▶ [What to produce]:
Decide whether each statement agrees with the text on the World Cup database. For each one, reply yes or no and quote the deciding words exactly.
1. The head coach manager is linked to teams by a one-to-many relationship.
2. Four other entities have a relationship with the team entity.
3. The model assumes that a team meets its opponent twice.

▶ [Excerpt to read]:
__________________________________________________
Using MySQL and Python to create a database of the Fifa World Cup 2022 in Google Cloud Platform

View the code on Github

In this project, I have used MySQL and mysql package in python to build a relational database model that stores the players, teams, stadiums, referees, staffs and matches. After building the database, we perform various queries in the database to extract data about the Fifa world cup 2022.

Creating the database

The Entity Relation model for the database is given in the following image:

Team is the central part of this model since four other entities share a relationship with team entity. Since, each team only has one head coach manager it is linked to teams with one-to-one relationship and team attribute of the head coach manager table is made as a primary key to prevent data with two head coaches in the same team. This model is designed for group matches and assumes that each team will play against its opponent only one time. Hence the combination of team_1 and team_2 is made as a primary key in order to prevent duplicate entries such as same opponents playing two matches.
__________________________________________________
▶ [Data excerpt]:
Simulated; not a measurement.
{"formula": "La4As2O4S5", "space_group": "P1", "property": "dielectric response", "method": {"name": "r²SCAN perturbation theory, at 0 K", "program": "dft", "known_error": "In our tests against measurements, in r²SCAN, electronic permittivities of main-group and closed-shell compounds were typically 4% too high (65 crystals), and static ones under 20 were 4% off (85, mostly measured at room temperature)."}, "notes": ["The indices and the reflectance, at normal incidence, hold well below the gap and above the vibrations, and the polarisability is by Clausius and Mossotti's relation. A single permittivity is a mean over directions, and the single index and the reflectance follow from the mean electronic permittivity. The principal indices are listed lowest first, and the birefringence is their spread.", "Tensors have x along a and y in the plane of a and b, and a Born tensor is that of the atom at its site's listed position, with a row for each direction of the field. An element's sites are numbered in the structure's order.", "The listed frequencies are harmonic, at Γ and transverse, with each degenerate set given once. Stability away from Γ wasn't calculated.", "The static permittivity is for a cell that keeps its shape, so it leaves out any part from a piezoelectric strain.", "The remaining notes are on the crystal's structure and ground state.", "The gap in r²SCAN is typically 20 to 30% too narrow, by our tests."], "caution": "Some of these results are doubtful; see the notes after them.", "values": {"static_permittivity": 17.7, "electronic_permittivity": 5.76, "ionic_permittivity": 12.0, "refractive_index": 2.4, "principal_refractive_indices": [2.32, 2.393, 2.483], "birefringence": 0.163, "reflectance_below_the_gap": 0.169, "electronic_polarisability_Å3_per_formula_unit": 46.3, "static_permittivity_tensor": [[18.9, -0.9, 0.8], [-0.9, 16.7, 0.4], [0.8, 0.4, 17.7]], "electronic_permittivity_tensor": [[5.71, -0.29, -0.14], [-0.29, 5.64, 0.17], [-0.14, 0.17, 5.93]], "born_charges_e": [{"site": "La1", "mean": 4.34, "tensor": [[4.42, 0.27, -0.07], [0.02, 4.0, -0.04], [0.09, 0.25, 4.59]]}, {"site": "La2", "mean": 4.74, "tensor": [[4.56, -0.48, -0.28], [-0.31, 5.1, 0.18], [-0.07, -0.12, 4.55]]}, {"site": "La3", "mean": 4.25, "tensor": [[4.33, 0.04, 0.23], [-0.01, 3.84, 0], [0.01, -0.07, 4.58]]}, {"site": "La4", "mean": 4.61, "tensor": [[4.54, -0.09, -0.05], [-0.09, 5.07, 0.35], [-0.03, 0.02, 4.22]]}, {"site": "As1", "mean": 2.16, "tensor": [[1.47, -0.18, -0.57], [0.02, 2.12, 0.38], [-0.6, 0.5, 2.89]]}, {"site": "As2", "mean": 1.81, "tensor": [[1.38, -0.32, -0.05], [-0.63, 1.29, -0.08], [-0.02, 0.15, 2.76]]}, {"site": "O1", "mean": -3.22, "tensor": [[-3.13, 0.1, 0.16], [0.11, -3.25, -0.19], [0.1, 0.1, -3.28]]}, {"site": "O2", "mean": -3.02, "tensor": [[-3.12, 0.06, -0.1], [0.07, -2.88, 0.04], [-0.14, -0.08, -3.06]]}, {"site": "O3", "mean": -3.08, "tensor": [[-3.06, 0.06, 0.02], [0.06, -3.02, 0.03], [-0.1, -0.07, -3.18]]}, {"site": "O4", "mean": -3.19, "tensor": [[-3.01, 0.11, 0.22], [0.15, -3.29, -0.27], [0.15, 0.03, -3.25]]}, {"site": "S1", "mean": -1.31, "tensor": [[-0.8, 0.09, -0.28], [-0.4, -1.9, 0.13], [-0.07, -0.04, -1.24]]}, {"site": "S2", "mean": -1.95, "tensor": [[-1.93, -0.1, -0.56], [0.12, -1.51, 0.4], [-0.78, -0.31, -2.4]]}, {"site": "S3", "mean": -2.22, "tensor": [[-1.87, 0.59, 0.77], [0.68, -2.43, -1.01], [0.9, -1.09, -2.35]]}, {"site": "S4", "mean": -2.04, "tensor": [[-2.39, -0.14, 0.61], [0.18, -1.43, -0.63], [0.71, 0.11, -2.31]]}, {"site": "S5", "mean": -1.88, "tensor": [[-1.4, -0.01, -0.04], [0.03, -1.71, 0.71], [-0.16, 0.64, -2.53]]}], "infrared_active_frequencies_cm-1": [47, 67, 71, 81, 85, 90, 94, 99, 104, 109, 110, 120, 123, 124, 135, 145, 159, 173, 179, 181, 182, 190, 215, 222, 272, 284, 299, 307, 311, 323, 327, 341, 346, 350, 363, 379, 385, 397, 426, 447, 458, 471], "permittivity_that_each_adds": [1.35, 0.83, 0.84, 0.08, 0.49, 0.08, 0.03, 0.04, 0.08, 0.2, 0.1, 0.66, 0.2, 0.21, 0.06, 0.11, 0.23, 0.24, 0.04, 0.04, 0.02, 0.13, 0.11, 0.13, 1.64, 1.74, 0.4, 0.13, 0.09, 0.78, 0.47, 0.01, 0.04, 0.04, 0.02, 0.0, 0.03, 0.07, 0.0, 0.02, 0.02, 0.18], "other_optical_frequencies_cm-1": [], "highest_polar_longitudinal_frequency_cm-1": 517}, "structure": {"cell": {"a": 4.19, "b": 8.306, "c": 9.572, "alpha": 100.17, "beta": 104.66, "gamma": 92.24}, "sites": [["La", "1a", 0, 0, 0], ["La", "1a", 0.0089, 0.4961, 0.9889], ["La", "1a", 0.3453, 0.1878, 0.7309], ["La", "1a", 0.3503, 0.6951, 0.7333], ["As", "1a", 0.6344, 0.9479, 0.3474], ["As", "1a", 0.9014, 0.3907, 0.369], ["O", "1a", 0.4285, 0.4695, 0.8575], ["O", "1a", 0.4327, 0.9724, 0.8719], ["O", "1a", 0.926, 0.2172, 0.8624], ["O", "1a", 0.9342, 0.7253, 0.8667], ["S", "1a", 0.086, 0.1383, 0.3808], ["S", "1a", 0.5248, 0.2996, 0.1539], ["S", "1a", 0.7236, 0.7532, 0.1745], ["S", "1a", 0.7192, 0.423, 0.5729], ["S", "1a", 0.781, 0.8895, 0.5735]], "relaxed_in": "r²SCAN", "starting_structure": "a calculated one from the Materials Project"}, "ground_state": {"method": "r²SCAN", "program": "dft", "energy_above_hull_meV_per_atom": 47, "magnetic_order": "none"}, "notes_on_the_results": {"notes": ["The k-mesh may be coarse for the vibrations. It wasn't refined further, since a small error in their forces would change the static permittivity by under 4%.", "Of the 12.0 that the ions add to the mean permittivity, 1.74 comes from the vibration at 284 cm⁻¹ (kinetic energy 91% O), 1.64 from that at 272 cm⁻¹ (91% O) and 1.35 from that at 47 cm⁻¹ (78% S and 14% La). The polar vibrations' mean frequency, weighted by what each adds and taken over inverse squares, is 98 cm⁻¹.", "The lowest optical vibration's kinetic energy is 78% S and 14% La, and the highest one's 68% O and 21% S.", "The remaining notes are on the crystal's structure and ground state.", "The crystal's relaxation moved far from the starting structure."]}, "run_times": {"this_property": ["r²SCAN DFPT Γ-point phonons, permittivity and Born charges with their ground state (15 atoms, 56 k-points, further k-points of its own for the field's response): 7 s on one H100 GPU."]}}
__________________________________________________
▶ [Your response]:
1. No: "it is linked to teams with one-to-one relationship"
2. Yes: "four other entities share a relationship with team entity"
3. No: "assumes that each team will play against its opponent only one time"